The ownership of securities and other financial assets in another country by investors is known as foreign portfolio investment (FPI). It does not provide an investor with genuine ownership of a company’s assets, but it is extremely liquid in times of market turbulence. FPI, like foreign direct investment (FDI), is a popular way to invest in a foreign economy. FDI and FPI are both important sources of funding for most nations.
Understanding FDI and FPI
Portfolio investing entails making and keeping a hands-off or passive investment in assets with the hope of profit. Stocks, American depositary receipts (ADRs) or global depositary receipts of corporations located outside the investor’s country are examples of securities that can be included in a foreign portfolio investment. Bonds or other debt issued by these corporations or foreign governments, mutual funds or exchange traded funds (ETFs) that invest in assets abroad or overseas are further examples of holdings.
An individual investor, who desires to engage in opportunities outside of his or her own country, is more inclined to do so through an FPI. Foreign portfolio investment, on a broader scale, is a part of a country’s capital account and is represented in its balance of payments (BOP). So over the duration of a fiscal year, the BOP records the amount of money that flows from one nation to another.
Purchasing FPI is similar to buying domestic assets in many ways. Investors will primarily assess the financial condition of the organisation, offering investment and calculate the likelihood of investments producing returns over time. Furthermore, they will investigate any events that may have a negative impact on the investment’s potential growth.
An FPI helps an investor generate a decent amount of return in a relatively short time; however, the investor should pay careful attention to the conditions in the currency market as minor fluctuations can have a substantial impact on his earnings. FPIs have two main advantages: an investor can earn not only from the investment’s upward trend, but also from the current exchange rate between both the two currencies involved.
The Indian government has formed a high-level commission to reorganise the country’s foreign investment system, which is chaired by Arvind Mayaram, Secretary of the Department of Economic Affairs. This committee recently proposed defining investments in a company’s stock that exceed 10% as FDI and those that fall below 10% as FPI.
Why is the Indian economy in need of FPIs?
When a company’s funds are insufficient to maintain operations, it needs to raise investment. When the number of accessible local investors is limited, firms look forward to attracting foreign investment in the form of FPIs. The following are the benefits of FPIs:
- The investor can profit from his or her investment.
- Based on the current exchange rate between the currencies, he or she can benefit by investing overseas.
- To avoid the mismanagement of foreign funds, the government has established a set of norms and regulations. These regulations are updated and adjusted as needed.
The Budget’s Impact on the Indian Economy
The revisions to FPI laws in the Budget have both positive and negative implications for investors. Here are a few examples:
- The plan to make KYC standards mandatory might have a detrimental impact. Not all FPI entities are willing to openly identify themselves as investors.
- The Budget proposes an effective tax rate of 39 percent on taxable income between Rs.2 crore and Rs.5 crore, and 42.74 percent on income over Rs.5 crore.
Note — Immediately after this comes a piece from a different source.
When nitrogen interstitial in the subsurface region of Rh(111) (weakest-bound N at 5.3 atoms/nm² (3/cell), most stable site at 2.15–4.3 Å depth, others still adsorbed) is calculated with r²SCAN+rVV10 on rescaled rev-vdW-DF2 geometries (remark: the same calculation in rev-vdW-DF2 missed its lab check on pure metals; the slab may have a lower magnetic state), the energy relative to N on the surface is 1.93 eV.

- These tax rates apply to foreign portfolio investors, as around 40% of FPIs are individuals, trusts or other small companies. These FPIs would lose interest in investing if they were required to pay higher taxes.
- These individuals/small organisations may attempt to incorporate in order to avoid paying higher tax rates. They may be penalised under the General Anti-Avoidance Rules if they present themselves as corporate entities only for the purpose of tax evasion.
- In addition to the current products, FPIs can invest in debt securities of ReITs and InvITs. This opens up more space for foreign investment in India.
- The combination of the NRI portfolio investment scheme with the FPI scheme simplifies the procedure of NRIs investing in shares. This decision is likely to attract more equity-oriented capital to the Indian economy.
- According to the current economic condition, the Indian economy needs stimulation to sustain development and balance. Foreign portfolio investment is a critical source of finances for achieving greater economic stability.
- These investors will profit as a result. However, the Budget suggestions may not be altogether favourable. It is vital to wait for the Finance Ministry to alter the legislation so that foreign monies can flow freely into the nation.
Conclusion
The Indian government is doing everything possible to entice investors and enhance capital inflows into the country. It is anticipated that the government’s efforts would bear fruit fast.